In the records that follow, find the line with "Relaxed crystal structures"; from there, retype every line exactly through the line with "TlTb4Te3 (P2/c), relaxed", which also belongs to the answer.

Input data |
══════════════════════════════

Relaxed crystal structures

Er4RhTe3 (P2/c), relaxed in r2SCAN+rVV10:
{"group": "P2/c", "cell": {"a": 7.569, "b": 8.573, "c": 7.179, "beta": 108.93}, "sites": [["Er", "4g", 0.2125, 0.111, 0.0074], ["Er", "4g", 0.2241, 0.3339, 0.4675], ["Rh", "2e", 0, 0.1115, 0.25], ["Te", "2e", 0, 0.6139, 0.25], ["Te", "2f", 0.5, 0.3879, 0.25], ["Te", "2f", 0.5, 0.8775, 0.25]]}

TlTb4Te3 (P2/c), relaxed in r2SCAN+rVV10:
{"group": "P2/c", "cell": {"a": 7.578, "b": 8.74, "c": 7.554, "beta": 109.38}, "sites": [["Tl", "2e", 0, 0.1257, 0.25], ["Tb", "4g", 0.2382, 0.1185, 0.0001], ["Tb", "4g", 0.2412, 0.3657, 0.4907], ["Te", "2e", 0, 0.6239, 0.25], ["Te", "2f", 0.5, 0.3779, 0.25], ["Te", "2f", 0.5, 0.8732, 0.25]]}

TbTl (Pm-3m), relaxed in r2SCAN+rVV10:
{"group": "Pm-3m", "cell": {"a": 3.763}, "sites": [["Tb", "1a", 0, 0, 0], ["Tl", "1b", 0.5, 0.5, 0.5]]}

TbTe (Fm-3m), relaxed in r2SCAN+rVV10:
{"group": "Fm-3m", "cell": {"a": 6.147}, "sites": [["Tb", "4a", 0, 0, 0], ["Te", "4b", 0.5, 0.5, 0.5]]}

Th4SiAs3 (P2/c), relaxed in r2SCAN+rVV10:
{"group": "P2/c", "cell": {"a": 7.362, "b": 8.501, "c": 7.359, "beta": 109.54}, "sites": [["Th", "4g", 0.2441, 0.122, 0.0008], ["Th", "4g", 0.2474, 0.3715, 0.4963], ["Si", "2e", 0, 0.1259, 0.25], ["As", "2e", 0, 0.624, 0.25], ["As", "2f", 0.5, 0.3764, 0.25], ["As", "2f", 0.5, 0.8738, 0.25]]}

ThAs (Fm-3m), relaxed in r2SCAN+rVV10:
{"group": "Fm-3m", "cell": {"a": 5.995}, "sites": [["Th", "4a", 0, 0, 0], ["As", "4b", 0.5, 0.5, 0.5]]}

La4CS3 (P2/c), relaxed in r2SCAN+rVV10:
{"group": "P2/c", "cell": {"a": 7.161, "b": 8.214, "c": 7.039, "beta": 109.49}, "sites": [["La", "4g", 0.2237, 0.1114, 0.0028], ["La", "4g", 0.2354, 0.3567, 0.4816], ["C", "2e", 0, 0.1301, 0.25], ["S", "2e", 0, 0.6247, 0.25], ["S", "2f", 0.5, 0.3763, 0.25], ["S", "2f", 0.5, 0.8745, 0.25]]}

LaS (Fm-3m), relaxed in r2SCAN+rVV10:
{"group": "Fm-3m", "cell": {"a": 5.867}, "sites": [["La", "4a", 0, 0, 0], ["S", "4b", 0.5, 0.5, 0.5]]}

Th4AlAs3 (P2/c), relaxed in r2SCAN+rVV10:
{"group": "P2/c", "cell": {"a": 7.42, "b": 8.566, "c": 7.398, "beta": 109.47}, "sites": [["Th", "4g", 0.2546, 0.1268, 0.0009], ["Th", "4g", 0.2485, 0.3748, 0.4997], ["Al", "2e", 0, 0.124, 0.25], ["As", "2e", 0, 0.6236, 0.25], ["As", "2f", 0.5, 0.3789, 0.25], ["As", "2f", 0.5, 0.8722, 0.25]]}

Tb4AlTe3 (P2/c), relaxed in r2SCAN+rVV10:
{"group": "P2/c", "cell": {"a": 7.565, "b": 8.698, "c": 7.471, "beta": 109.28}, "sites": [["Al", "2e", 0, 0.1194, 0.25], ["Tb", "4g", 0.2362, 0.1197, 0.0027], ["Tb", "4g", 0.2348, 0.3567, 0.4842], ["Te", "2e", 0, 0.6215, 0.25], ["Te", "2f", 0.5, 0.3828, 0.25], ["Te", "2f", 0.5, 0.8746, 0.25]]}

══════════════════════════════

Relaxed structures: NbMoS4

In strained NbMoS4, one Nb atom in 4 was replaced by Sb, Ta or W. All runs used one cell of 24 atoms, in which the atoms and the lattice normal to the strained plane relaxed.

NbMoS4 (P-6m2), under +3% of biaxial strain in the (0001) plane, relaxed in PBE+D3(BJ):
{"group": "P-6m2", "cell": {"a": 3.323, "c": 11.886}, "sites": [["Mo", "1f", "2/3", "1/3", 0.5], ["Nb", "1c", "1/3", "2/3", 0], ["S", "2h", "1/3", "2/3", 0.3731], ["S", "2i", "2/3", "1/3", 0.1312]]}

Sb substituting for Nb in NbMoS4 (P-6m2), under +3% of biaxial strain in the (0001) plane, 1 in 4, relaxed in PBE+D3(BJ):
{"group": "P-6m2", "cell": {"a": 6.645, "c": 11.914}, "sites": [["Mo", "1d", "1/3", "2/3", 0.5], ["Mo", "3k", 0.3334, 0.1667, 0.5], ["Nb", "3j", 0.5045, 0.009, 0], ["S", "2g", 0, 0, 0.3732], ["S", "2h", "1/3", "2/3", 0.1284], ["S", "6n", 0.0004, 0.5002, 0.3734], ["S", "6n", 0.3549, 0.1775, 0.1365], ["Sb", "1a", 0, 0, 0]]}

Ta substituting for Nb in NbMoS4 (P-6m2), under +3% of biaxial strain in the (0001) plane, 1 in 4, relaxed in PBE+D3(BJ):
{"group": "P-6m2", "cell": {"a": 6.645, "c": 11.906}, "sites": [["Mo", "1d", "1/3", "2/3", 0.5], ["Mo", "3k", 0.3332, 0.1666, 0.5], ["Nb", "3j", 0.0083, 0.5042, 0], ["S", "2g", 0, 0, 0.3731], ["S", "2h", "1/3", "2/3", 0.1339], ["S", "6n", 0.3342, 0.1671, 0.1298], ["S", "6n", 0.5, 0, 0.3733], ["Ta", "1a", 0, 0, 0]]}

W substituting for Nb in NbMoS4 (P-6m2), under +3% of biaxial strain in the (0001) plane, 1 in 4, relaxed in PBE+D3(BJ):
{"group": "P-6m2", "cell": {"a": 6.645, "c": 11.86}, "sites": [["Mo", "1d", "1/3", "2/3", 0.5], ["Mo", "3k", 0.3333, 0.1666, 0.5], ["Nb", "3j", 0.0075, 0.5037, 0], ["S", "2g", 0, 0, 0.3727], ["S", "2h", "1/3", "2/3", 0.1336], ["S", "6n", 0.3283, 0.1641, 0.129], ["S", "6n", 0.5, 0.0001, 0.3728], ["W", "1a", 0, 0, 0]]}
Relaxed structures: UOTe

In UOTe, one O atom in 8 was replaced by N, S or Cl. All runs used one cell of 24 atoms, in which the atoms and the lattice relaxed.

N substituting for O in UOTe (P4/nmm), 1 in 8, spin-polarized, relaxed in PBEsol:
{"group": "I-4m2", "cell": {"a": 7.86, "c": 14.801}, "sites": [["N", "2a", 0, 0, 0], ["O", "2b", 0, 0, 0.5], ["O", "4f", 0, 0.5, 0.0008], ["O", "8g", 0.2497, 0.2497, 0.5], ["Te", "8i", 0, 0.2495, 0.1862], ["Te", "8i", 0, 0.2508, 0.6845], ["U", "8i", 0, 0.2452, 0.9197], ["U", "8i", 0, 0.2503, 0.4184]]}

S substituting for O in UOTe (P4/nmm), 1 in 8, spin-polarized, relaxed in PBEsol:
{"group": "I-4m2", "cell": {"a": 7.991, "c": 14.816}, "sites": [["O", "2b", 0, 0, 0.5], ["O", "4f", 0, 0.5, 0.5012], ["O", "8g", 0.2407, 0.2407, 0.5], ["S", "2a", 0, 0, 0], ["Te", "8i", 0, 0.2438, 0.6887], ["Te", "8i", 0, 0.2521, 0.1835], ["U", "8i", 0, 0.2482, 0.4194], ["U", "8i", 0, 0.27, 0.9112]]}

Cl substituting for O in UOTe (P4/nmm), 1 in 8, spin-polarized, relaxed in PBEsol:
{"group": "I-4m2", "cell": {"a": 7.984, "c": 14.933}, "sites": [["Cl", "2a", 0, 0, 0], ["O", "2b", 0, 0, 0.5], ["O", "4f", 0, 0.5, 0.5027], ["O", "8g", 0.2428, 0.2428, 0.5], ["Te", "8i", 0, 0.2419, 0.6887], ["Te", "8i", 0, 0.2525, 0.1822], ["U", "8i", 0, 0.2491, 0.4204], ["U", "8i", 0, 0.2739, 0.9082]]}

══════════════════════════════

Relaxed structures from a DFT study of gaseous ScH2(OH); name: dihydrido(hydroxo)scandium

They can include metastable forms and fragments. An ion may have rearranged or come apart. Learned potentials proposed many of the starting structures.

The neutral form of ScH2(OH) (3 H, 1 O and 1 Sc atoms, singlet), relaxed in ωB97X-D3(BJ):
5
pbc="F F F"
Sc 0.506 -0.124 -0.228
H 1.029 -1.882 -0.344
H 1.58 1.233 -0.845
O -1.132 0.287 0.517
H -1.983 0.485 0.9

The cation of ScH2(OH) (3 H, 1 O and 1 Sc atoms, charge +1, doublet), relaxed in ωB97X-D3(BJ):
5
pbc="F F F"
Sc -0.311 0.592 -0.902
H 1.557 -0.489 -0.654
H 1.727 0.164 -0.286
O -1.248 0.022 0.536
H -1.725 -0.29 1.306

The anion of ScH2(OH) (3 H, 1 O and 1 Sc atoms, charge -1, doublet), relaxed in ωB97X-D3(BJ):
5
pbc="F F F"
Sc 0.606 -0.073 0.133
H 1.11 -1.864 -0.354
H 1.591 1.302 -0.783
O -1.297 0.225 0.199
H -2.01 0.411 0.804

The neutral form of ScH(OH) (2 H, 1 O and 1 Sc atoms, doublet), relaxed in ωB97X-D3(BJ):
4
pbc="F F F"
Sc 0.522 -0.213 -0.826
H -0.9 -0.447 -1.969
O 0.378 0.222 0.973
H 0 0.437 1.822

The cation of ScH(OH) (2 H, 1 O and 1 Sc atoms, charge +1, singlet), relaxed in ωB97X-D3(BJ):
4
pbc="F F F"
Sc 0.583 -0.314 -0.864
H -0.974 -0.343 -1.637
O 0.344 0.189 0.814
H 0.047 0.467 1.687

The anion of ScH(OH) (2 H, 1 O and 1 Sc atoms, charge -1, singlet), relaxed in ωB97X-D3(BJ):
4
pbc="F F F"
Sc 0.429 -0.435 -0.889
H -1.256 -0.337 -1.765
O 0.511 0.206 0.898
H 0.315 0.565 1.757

══════════════════════════════

Your response |
Relaxed crystal structures

Er4RhTe3 (P2/c), relaxed in r2SCAN+rVV10:
{"group": "P2/c", "cell": {"a": 7.569, "b": 8.573, "c": 7.179, "beta": 108.93}, "sites": [["Er", "4g", 0.2125, 0.111, 0.0074], ["Er", "4g", 0.2241, 0.3339, 0.4675], ["Rh", "2e", 0, 0.1115, 0.25], ["Te", "2e", 0, 0.6139, 0.25], ["Te", "2f", 0.5, 0.3879, 0.25], ["Te", "2f", 0.5, 0.8775, 0.25]]}

TlTb4Te3 (P2/c), relaxed in r2SCAN+rVV10:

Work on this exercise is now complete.